_What the task requires:_ According to the article on SQL aggregate functions, which two functions are named as ones that operate on a single row or a single record?

Excerpted text Block Start

SQL aggregate functions are very useful and are some of the most commonly used functions. Learn all about SQL aggregate functions are and what they do in this article.

 

What Are SQL Aggregate Functions?

Aggregate functions are functions that allow you to view a single piece of data from multiple pieces of data.

Most functions in SQL operate on a single row or a single record, such as DECODE or LENGTH.

However, aggregate functions are different because you can use them on multiple rows and get a single value as a result.

An example of an aggregate function is SUM. This function allows you to input a range of values, such as those in a column, and get the sum total of those numbers.

If you had a table that looked like this:

SELECT * FROM student;
STUDENT_ID FIRST_NAME LAST_NAME FEES_REQUIRED FEES_PAID ADDRESS_STATE
1 John Smith 500 100 New York
2 Susan Johnson 150 150 Colorado
3 Tom Capper 350 320 Nevada
4 Mark Holloway 500 410 New York
5 Steven Webber 100 80 New York
6 Julie Armstrong 100 0 Texas
7 Michelle Randall 250 (null) Florida
8 Andrew Cooper 800 400 Texas
9 Robert Pickering 110 100 Colorado
10 Tanya Hall 150 150 Texas

You could then use an aggregate function, such as SUM, to get the total of all values in the fees_paid column.

SELECT SUM(fees_paid)
FROM student;
SUM(FEES_PAID)

Excerpted text Block End
Data records Block Start

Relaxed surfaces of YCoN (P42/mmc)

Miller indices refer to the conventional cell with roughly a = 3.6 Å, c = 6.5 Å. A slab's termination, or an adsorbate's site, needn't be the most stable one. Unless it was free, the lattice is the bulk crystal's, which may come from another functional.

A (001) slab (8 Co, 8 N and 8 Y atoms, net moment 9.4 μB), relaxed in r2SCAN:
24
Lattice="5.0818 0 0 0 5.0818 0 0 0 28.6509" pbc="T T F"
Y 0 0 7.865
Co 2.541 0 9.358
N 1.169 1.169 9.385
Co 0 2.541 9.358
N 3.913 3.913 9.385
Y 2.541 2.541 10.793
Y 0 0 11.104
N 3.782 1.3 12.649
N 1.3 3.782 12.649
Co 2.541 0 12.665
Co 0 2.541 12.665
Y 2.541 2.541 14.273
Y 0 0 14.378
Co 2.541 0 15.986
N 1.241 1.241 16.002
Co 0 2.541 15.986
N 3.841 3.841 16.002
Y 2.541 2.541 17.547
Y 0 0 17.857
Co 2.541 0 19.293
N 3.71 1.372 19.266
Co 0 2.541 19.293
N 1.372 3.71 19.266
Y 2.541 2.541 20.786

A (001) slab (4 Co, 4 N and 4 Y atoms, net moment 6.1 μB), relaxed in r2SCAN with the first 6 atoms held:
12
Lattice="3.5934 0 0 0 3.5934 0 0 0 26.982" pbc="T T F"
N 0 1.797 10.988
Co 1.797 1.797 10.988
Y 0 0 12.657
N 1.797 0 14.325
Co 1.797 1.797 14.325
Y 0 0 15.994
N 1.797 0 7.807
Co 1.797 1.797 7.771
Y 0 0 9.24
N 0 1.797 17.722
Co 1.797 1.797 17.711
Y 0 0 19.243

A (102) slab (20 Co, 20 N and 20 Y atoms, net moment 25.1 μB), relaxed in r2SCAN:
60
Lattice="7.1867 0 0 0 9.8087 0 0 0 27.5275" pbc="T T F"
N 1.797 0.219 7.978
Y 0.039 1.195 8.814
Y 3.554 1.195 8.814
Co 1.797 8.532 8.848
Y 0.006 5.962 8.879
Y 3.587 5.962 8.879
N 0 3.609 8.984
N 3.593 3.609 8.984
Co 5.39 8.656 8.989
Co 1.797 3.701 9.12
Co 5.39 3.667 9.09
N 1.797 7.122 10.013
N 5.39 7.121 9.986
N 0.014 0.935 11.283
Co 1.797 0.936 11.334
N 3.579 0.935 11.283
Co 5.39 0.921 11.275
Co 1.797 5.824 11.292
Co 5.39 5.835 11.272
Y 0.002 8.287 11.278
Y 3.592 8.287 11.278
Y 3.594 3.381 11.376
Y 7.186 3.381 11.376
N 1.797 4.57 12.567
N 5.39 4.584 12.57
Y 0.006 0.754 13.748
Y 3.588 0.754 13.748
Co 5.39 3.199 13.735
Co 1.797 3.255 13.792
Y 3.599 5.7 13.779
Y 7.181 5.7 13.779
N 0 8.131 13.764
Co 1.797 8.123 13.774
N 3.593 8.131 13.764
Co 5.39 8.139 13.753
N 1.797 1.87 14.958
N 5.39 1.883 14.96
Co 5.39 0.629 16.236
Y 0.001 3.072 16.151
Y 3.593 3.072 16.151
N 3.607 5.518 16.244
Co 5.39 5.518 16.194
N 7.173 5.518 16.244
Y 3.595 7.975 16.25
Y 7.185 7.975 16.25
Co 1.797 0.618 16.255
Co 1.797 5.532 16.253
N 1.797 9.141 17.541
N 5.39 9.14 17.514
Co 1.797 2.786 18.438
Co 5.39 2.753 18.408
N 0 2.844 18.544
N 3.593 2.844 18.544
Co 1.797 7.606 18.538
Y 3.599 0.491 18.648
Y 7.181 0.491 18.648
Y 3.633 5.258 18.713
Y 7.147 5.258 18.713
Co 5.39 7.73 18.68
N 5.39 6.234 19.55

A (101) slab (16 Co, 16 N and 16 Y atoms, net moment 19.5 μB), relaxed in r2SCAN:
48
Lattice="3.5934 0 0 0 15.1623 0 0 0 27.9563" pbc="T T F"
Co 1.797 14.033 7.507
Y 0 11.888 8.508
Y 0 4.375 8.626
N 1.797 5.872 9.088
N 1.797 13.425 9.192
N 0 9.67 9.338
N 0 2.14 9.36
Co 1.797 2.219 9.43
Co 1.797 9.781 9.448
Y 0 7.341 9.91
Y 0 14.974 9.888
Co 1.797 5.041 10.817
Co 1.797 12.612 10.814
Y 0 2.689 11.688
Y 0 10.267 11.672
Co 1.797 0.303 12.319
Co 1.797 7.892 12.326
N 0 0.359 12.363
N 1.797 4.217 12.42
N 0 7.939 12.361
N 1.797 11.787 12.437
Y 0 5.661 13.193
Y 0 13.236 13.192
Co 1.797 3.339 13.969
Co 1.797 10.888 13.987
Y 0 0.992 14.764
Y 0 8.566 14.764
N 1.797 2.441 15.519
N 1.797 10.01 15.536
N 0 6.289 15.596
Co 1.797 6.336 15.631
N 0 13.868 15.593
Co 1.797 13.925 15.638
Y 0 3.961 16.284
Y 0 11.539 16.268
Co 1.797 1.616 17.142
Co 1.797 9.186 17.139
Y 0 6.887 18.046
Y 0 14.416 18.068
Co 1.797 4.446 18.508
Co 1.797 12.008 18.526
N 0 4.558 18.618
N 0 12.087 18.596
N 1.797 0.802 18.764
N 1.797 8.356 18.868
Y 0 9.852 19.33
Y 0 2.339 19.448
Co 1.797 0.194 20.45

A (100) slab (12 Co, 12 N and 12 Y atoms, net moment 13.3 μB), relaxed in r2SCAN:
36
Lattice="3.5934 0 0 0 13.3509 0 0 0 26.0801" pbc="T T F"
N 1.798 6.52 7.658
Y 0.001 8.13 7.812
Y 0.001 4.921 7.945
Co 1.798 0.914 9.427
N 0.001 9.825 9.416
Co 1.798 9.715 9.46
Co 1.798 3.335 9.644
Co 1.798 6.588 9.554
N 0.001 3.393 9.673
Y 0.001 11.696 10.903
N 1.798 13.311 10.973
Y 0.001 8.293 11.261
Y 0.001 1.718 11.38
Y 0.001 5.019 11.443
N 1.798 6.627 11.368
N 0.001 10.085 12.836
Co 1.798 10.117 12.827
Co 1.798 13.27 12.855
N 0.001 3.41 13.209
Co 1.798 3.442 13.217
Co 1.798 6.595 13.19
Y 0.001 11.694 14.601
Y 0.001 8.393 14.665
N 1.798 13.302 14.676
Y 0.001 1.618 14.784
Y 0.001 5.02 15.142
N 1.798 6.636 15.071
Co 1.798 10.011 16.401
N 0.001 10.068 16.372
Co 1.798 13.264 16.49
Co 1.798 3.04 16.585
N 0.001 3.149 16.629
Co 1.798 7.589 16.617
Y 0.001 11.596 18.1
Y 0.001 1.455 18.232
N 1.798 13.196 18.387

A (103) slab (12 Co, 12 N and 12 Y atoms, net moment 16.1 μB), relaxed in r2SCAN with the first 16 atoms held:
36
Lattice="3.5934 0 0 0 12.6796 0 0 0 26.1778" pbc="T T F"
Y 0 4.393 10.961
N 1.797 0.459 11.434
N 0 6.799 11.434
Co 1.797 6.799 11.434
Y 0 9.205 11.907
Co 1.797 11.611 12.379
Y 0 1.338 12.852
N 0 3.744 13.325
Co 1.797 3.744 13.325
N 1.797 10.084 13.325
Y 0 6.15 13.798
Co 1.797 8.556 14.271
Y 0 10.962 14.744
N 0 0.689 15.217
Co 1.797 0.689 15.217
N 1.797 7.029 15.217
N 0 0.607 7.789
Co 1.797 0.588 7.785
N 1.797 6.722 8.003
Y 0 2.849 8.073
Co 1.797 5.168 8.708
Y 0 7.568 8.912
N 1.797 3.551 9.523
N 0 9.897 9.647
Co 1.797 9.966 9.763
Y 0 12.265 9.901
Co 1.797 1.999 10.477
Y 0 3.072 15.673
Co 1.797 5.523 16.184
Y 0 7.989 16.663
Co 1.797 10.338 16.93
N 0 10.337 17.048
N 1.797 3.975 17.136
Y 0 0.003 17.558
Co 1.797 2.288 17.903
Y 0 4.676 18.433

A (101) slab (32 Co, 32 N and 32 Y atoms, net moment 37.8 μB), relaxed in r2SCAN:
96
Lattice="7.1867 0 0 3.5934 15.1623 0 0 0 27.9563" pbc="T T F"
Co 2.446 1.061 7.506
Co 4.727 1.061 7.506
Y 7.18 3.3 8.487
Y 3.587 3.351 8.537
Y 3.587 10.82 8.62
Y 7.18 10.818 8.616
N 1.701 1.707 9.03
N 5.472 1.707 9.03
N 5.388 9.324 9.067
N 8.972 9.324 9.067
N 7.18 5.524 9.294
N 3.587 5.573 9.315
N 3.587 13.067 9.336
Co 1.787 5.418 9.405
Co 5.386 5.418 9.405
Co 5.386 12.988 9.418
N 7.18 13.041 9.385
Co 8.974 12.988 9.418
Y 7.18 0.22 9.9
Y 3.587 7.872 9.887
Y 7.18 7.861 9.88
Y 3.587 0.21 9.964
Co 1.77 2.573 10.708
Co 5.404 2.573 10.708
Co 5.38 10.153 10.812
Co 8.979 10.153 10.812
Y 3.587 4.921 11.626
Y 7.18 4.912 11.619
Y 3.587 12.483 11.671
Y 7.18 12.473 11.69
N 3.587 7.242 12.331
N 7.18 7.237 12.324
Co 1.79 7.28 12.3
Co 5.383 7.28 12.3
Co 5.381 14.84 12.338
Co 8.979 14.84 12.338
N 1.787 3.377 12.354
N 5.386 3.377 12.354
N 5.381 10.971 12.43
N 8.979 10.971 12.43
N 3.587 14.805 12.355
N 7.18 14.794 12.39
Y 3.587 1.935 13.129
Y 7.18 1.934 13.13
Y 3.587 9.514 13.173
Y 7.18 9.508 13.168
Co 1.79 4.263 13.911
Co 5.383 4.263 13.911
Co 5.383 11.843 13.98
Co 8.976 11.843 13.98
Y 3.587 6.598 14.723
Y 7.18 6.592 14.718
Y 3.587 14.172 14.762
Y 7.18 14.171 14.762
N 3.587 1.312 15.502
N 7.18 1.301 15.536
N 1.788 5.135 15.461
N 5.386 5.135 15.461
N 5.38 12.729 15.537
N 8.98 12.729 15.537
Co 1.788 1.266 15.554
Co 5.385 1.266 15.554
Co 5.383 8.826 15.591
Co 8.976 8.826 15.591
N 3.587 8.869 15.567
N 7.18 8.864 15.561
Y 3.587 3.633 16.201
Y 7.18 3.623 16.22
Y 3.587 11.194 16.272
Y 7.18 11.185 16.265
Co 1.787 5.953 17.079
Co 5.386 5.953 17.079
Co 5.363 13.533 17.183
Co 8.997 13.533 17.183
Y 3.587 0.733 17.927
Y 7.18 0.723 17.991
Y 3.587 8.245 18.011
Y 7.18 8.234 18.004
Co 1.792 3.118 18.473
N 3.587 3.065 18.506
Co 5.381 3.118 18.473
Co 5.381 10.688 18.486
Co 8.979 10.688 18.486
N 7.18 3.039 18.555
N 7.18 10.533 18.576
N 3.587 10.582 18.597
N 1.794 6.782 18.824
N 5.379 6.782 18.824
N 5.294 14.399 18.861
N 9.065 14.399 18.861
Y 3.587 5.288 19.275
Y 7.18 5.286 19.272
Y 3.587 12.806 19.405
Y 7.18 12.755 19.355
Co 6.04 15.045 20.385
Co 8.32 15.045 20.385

Data records Block End

_Response to the task:_ DECODE and LENGTH